If you truly want your small group to develop into Christ-centered community, you can’t try to avoid conflict. You must embrace it. If someone (or multiple people) are violating the purpose and culture of the group by their actions, they should be challenged by the rest of the group members. This offers an opportunity. An opportunity for everyone to express the peace, love and understanding of Christ to each other.
No matter what “side” each person is on, conflict is more about the reaction than the content. It’s more about respecting that the other person has thoughts and feelings that are valuable than about what they’re actually saying. Is what is said important? Sure. But in the end, what’s most important is that everyone was heard, respected and valued on the way to laying hold of the mind of Christ together.
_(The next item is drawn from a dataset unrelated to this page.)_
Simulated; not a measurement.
{"formula": "TbO2", "space_group": "Fm-3m", "property": "relaxed structure and ground state", "method": {"name": "r²SCAN0", "program": "dft", "in_general": "The crystal is relaxed with density functional theory in a plane-wave PAW code, using r²SCAN0, a hybrid of r²SCAN with a quarter of exact exchange, with spin. DFT starts from a learned potential's guess (PET-MAD or PET-OMat) where that lies near the starting structure, and from the starting structure too where the guess goes far. A few collinear magnetic orders are tried wherever a moment survives, and the relaxation keeps the starting symmetry unless such an order lowers it. All this is at 0 K, for perfectly ordered crystals, without zero-point energy, spin–orbit coupling, a Hubbard U or long-range dispersion forces. Here r²SCAN relaxes each crystal first and searches its magnetic orders. r²SCAN0 then relaxes it again on a coarser k-mesh, and its energy is corrected to the usual mesh by the change that r²SCAN shows between the two. In HSE06, where we tested it, that leaves an error of about 2 meV per atom in an insulator, and up to 20 in a metal. Where both functionals give a crystal no moments and a gap of over 0.15 eV, and r²SCAN shows that the coarser mesh displaces its structure, that is corrected in the same way.", "caveats": ["Its ground states have the 4f electrons of Tb in the valence, without multiplets, so a moment is a spin moment alone."]}, "caution": "Some of these results are doubtful; see the notes after them.", "values": {"volume_Å3_per_atom": 11.7, "density_g_per_cm3": 9.03, "formation_energy_eV_per_atom": -3.245, "band_gap_eV": 3.44, "least_direct_gap_eV": 3.98, "magnetic_order": "ferromagnetic", "net_spin_moment_μB_per_formula_unit": 7.0, "largest_atomic_spin_moment_μB": 6.71}, "structure": {"cell": {"a": 5.198}, "sites": [["Tb", "4a", 0, 0, 0], ["O", "8c", 0.25, 0.25, 0.25]], "relaxed_in": "r²SCAN0", "starting_structure": "a calculated one from the Materials Project", "before_relaxation": {"space_group": "Fm-3m", "cell": {"a": 5.472}, "sites": [["Tb", "4a", 0, 0, 0], ["O", "8c", 0.25, 0.25, 0.25]]}}, "notes_on_the_results": {"notes": ["Relaxed TbO₂: space group Fm-3m, 3 atoms in the primitive cell, 11.70 Å³ per atom, 9.03 g/cm³", "Neighbours: Tb has 8 O at 2.25 Å [TbO₈ cube]. O has 4 Tb at 2.25 Å. The shortest Tb–Tb distance is 3.68 Å.", "Formation energy: −3.245 eV per atom, from hcp Tb (space group P6_3/mmc, ferromagnetic in the lowest state that our search found in r²SCAN0) and O₂ molecules.", "Tb's 4f electrons are in the valence, without spin–orbit coupling or multiplets, so its moment is a spin moment alone.", "Magnetism: ferromagnetic, with a net moment of 7.00 μB per formula unit (μ₀M = 2.323 T). The moments within atomic spheres, whose radii are about 0.4 of each atom's shortest bond and so grow with it, are Tb 6.71, O 0.13 μB. r²SCAN searched the magnetic orders from five collinear starts, and its best with opposed spins was then relaxed in r²SCAN0 too. In r²SCAN0 that lies 0.9 meV per Tb above parallel spins, which is too little to rank them. In r²SCAN itself, the best order with opposed spins lies 7.2 meV per Tb below parallel spins.", "r²SCAN had relaxed the crystal to 12.16 Å³ per atom.", "Band gap (r²SCAN0): 3.44 eV, from the top of the valence bands at X in the majority spin to the bottom of the conduction bands at L in the other. The least direct gap within one spin is 3.98 eV, at a point near k = (0.56, 0.56, 0). On this structure r²SCAN's gap is 0.73 eV, and its least direct gap within one spin is 1.12 eV. Here k is in the reciprocal axes of the conventional cell."], "on_the_method": {"caveats": ["Its ground state has parallel spins. With opposed ones, which lie within 1 meV per Tb, its gap is about 0.5 eV wider."]}}, "run_times": {"this_calculation": ["The learned potential PET-OMat, first guess at the structure, which DFT may not use (3 atoms): 10 s on 4 vCPUs (Intel Xeon).", "r²SCAN single point, 14 runs (spin-polarised): from 3 s (3 atoms, 7×7×7 k-mesh, light settings) to 24 s (6 atoms, 500 k-points) on 4 vCPUs (Intel Xeon), summing to 2.4 min.", "r²SCAN relaxation (3 atoms, 432 k-points, spin-polarised, 8 steps): 23 s on 4 vCPUs (Intel Xeon).", "r²SCAN0 single point, 5 runs (spin-polarised): from 8 s (3 atoms, 6×6×6 k-mesh) to 20 s (6 atoms, 64 k-points) on 16 vCPUs, summing to 67 s.", "PBEsol+U single point, 4 runs (spin-polarised): from 2 s to 3 s (both of those: 3 atoms, 4×4×4 k-mesh) on 4 vCPUs, summing to 11 s.", "PBEsol+U search for the lowest filling of the orbitals, 2 runs (spin-polarised, light settings): 7 s (3 atoms, 4×4×4 k-mesh) and 21 s (6 atoms, 32 k-points) on 4 vCPUs (Intel Xeon).", "r²SCAN0 relaxation, 2 runs (spin-polarised, 5 steps): 27 s (3 atoms, 128 k-points) and 63 s (6 atoms, 64 k-points) on 16 vCPUs (AMD EPYC).", "r²SCAN single point with band energies, 3 runs (3 atoms, 1,024 k-points, spin-polarised): from 8 s (bands at 11 k-points) to 10 s (bands at 133 k-points) on 4 vCPUs (Intel Xeon), summing to 27 s.", "r²SCAN0 single point with band energies (3 atoms, 6×6×6 k-mesh, bands at 5 k-points, spin-polarised): 18 s on 16 vCPUs (Intel Xeon).", "Together these used 63 vCPU-minutes."]}}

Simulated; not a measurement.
{"material": "amorphous Ge₃₉Sb₃₁Te₃₀", "family": "selector and phase-change alloys", "design": {"base": "Ge", "second": "Te", "second_percent": 30, "third": "Sb", "third_percent": 31, "fourth": null, "fourth_percent": 0}, "nominal_atomic_percent": {"Ge": 39.0, "Sb": 31.0, "Te": 30.0}, "method": "One cell of this glass, which learned potentials quenched from the melt and DFT then relaxed. One cell's values scatter about the glass's. The melts were cooled under a load, which was chosen to bring six trial glasses near their measured densities. So fast a quench leaves more disorder than a real glass has, and the composition may really crystallise or unmix. VASP then calculated the cells in r²SCAN+rVV10 at one k-point, without spin. A cell counts as relaxed if no force is over 0.15 eV/Å. A learned potential proposes how the ions follow a strain or a field, and directions in which it slides are pinned. That can leave one cell's modulus a fifth too high. The moduli are Voigt's averages, an upper bound. Neighbours are counted within 0.4 Å of the sum of their covalent radii but not across four-membered rings, and their means are over the atoms. The mean bond length averages each kind of bond's median. The formation energy is from the elements' crystals and molecules, whose runs had their own cutoff and k-meshes, with no correction. The electrons' responses are plain r²SCAN's. The spectrum is of independent electrons on a finer mesh, with the empty bands raised by HSE06's shift. Tauc's line is fitted where α is 100,000 to 400,000 per cm. The index is at 1550 nm, from that spectrum alone. The index leaves out the defects' absorption, below the Tauc gap or under 0.25 eV in r²SCAN. A nearly gapless cell's index can be a fifth from the others'.", "check_against_measurements": {"summary": "Against measurements on chalcogenide films and glasses, this method's mean error, and its root-mean-square error in a change, were: density 3% low and 4% (32 cases, and 1 with no value); Young's modulus 14% low and 20% (32 cases); index 7% high and 11% (18 cases); dielectric constant κ 4% high and 24% (8 cases, and 2 with no value); Tauc gap 22% low and 29% (27 cases). Over amorphous materials of all sorts, they were 1% high and 2% for 50 bond lengths, and 1% high and 13% for 53 coordination numbers. Between like materials the Tauc gap did no better than predicting no change. There were too few cases to judge dielectric constant κ. No formation energy or thermal conductivity was compared.", "properties": {"density": {"bar": "met", "least_change_taken_as_resolved": "10%"}, "Young's modulus": {"bar": "missed, with an error in a change of 20%, against a bar of 13% and 44% for predicting no change", "least_change_taken_as_resolved": "22%"}, "refractive index": {"bar": "missed, with an error in a change of 11%, against a bar of 3.5% and 22% for predicting no change", "least_change_taken_as_resolved": "13%"}, "mean bond length": {"bar": "missed, with an error in a change of 2.7% among films, against a bar of 2% and 22% for predicting no change", "least_change_taken_as_resolved": "4%"}, "mean coordination number": {"bar": "missed, with an error in a change of 13% (15% among films), against a bar of 10% and 69% for predicting no change", "least_change_taken_as_resolved": "17%"}}, "failed": {"Tauc gap, between like materials": "an error in a change of 29%, against a bar of 9% and 24% for predicting no change"}}, "atoms_in_the_cell": {"Ge": 38, "Sb": 30, "Te": 29}, "density_g_per_cm3": 5.696, "youngs_modulus_gpa": 38.675, "mean_coordination": 3.155, "mean_bond_length_angstrom": 2.694, "formation_energy_ev_per_atom": 0.083, "refractive_index": 5.39, "tauc_gap_ev": 0.287, "bulk_modulus_gpa": 26.311, "shear_modulus_gpa": 15.408, "hse06_gap_between_levels_at_gamma_ev": 0.627, "failures": ["It gave no response to a field. Its ε∞ was very uneven or far too large, as a level in the gap can make it, and is left out."], "structure_from_the_learned_potential": {"cubic_cell_side_angstrom": 14.368, "positions_angstrom": {"Ge": [[14.153, 11.365, 1.117], [0.353, 13.119, 7.839], [9.632, 10.809, 4.208], [14.278, 0.096, 5.733], [3.258, 3.388, 10.898], [0.106, 5.694, 4.401], [13.703, 3.419, 9.289], [1.6, 9.872, 12.4], [2.795, 2.479, 7.073], [14.135, 4.237, 13.019], [8.093, 1.701, 7.874], [4.372, 3.574, 0.759], [14.363, 1.33, 1.191], [11.069, 14.154, 8.787], [4.07, 11.206, 6.857], [7.99, 8.606, 1.386], [1.62, 2.421, 9.291], [7.425, 11.237, 5.265], [6.321, 9.1, 4.67], [5.843, 11.7, 1.818], [5.403, 8.894, 10.003], [10.194, 8.622, 5.069], [1.535, 11.286, 6.566], [5.784, 9.292, 2.274], [7.925, 8.82, 13.283], [3.169, 5.773, 11.552], [13.333, 13.59, 1.945], [13.592, 5.773, 8.468], [14.178, 9.164, 6.118], [1.671, 2.43, 2.64], [14.02, 7.374, 10.313], [9.471, 7.179, 12.248], [3.798, 9.928, 13.635], [5.468, 3.262, 9.877], [0.849, 6.244, 12.136], [5.945, 1.112, 8.85], [9.553, 10.527, 1.775], [5.617, 8.672, 12.447]], "Sb": [[5.926, 5.241, 8.095], [7.275, 3.531, 11.796], [0.395, 1.638, 12.924], [11.399, 7.18, 3.243], [6.808, 13.668, 10.67], [9.378, 2.784, 9.932], [9.628, 0.168, 11.02], [3.694, 12.364, 0.423], [8.73, 13.937, 3.045], [11.171, 6.055, 7.516], [9.418, 14.083, 6.689], [9.371, 10.447, 9.239], [11.593, 10.977, 12.511], [8.111, 12.472, 0.621], [3.464, 8.264, 1.318], [8.503, 6.162, 2.429], [6.113, 13.203, 4.031], [1.018, 9.567, 9.8], [11.62, 8.887, 7.281], [12.044, 0.007, 4.188], [2.179, 10.716, 2.322], [11.863, 4.954, 4.96], [5.916, 2.984, 4.499], [8.018, 7.123, 5.174], [7.535, 8.424, 8.439], [8.696, 11.104, 12.161], [12.944, 5.394, 0.709], [7.553, 12.172, 7.792], [10.153, 1.862, 14.257], [11.925, 9.714, 0.709]], "Te": [[1.726, 14.254, 9.811], [12.702, 12.155, 9.17], [3.223, 1.733, 12.934], [12.217, 1.952, 7.692], [8.284, 6.195, 10.049], [2.058, 4.806, 1.683], [3.951, 4.598, 5.972], [3.676, 6.995, 9.282], [3.998, 1.354, 2.396], [0.79, 2.617, 5.265], [1.007, 6.711, 6.76], [4.452, 0.45, 6.78], [1.723, 12.998, 4.48], [6.806, 0.973, 13.009], [14.104, 8.356, 3.545], [8.064, 3.799, 6.337], [11.874, 11.746, 5.151], [5.119, 6.204, 13.217], [0.454, 8.011, 13.984], [11.575, 8.349, 11.096], [4.194, 8.63, 6.068], [12.147, 3.95, 11.355], [11.41, 13.658, 0.087], [0.441, 12.147, 13.053], [4.138, 11.114, 9.609], [5.678, 5.321, 2.849], [8.279, 2.162, 2.071], [10.197, 5.258, 13.896], [12.255, 2.811, 1.833]]}}, "structure_relaxed_by_dft": {"cubic_cell_side_angstrom": 14.339, "positions_angstrom": {"Ge": [[14.117, 11.371, 1.125], [0.176, 13.113, 7.843], [9.561, 10.767, 4.249], [14.146, 0.052, 5.737], [3.242, 3.399, 10.856], [0.183, 5.654, 4.326], [13.64, 3.357, 9.477], [1.57, 9.923, 12.348], [2.617, 2.635, 6.984], [14.243, 4.204, 13.157], [8.078, 1.735, 7.93], [4.494, 3.509, 0.456], [0.447, 1.271, 1.39], [10.944, 14.055, 9.002], [3.947, 11.231, 6.802], [7.983, 8.618, 1.237], [1.605, 2.462, 9.283], [7.322, 11.275, 5.264], [6.228, 9.149, 4.577], [5.918, 11.826, 1.709], [5.304, 8.917, 9.929], [10.115, 8.564, 5.15], [1.421, 11.295, 6.57], [5.821, 9.411, 2.161], [7.984, 8.64, 13.079], [3.094, 5.798, 11.463], [13.392, 13.611, 1.957], [13.587, 5.669, 8.526], [14.13, 9.083, 6.167], [2.113, 2.354, 3.037], [13.866, 7.37, 10.306], [9.091, 6.545, 12.182], [3.804, 9.981, 13.517], [5.447, 3.306, 9.824], [0.771, 6.259, 12.12], [5.888, 1.121, 8.838], [9.516, 10.541, 1.788], [5.615, 8.723, 12.361]], "Sb": [[5.873, 5.209, 7.923], [7.208, 3.597, 11.803], [0.406, 1.548, 13.032], [11.401, 7.178, 3.297], [6.691, 13.711, 10.816], [9.38, 2.803, 10.011], [9.494, 0.208, 11.21], [3.784, 12.45, 0.224], [8.731, 14.028, 3.101], [11.194, 5.869, 7.485], [9.44, 14.102, 6.789], [9.33, 10.39, 9.207], [11.615, 10.48, 12.379], [8.284, 12.598, 0.619], [3.483, 8.341, 1.285], [8.478, 6.194, 2.383], [6.029, 13.248, 3.999], [1.024, 9.497, 9.769], [11.636, 8.704, 7.337], [11.95, 14.275, 4.164], [2.305, 10.876, 2.199], [11.879, 4.875, 4.905], [5.855, 2.895, 4.323], [7.87, 7.123, 5.126], [7.315, 8.637, 8.196], [8.754, 11.023, 12.047], [13.19, 5.271, 1.019], [7.513, 12.218, 7.79], [10.473, 2.019, 14.288], [11.87, 9.662, 0.812]], "Te": [[1.742, 14.199, 9.684], [12.611, 12.024, 9.247], [3.252, 1.665, 12.828], [12.098, 1.863, 7.911], [8.092, 6.298, 9.532], [2.246, 4.633, 1.576], [3.8, 4.547, 5.551], [3.657, 6.976, 9.186], [4.456, 1.281, 2.032], [0.313, 2.634, 5.685], [1.015, 6.636, 6.779], [4.367, 0.644, 6.682], [1.736, 13.037, 4.495], [6.723, 1.095, 13.115], [14.049, 8.39, 3.574], [8.038, 3.748, 6.29], [11.794, 11.695, 5.223], [5.047, 6.277, 13.112], [0.432, 8.099, 13.909], [11.241, 7.918, 11.111], [4.0, 8.674, 5.841], [12.103, 3.926, 11.61], [11.511, 13.695, 0.063], [0.322, 12.189, 12.996], [3.978, 11.125, 9.591], [5.671, 5.298, 2.659], [8.522, 2.297, 2.092], [10.511, 5.319, 14.217], [12.534, 2.673, 1.972]]}}, "run_times": ["melt and quench on a learned NEP in LAMMPS, and an anneal on PET-MAD-S 1.6, 6 runs (97 to 103 atoms): 909 to 1,128 s each on 4 vCPUs (AMD EPYC).", "r²SCAN+rVV10 relaxation in VASP, 6 runs (97 to 103 atoms): 392 to 1,558 s each on 16 vCPUs (AMD EPYC, Intel Xeon).", "r²SCAN response to a field in VASP, with no result, 3 runs: 75 to 131 s each on 16 vCPUs (AMD EPYC).", "r²SCAN+rVV10 elastic constants in VASP, 6 runs (97 to 103 atoms): 626 to 1,663 s each on 16 vCPUs (AMD EPYC, Intel Xeon).", "HSE06 levels in VASP, 4 runs (97 to 103 atoms): 142 to 355 s each on 16 vCPUs (AMD EPYC, Intel Xeon).", "r²SCAN optical spectrum in VASP, 4 runs (97 to 103 atoms): 380 to 627 s each on 16 vCPUs (AMD EPYC, Intel Xeon).", "r²SCAN response to a field in VASP (97 atoms): 4,604 s on 16 vCPUs (Intel Xeon).", "r²SCAN+rVV10 force constants in VASP (97 atoms): 760 s on 16 vCPUs (AMD EPYC)."]}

Yes, you want to work hard together to obtain Christ’s perspective in every matter. To do that, everyone must come humbly before each other with an attitude that they may be missing it just as much as everyone else. That Christ has a solution that’s outside of what any individual is bringing to the table. That He has a solution that serves His body first and not any specific individual’s agenda.
But a word of caution about this. It’s not wise to do this at the beginning. At the beginning, relationships need to develop a foundation that will stand strong when conflict happens. Something must be formed between individuals and the group as a whole before you start to challenge each other. If you start challenging each other at the beginning, there’s an overwhelmingly good chance the group won’t last.
Conflict is a difficult thing for a group to deal with. Just like a baby isn’t ready for the harsh conditions that life can bring when they first come into the world, a group has to have some time to grow to the point where conflict won’t destroy it. So give it some time. Keep the atmospheres of your meetings light for a while. You’ll be able to sense as a group when the time is right.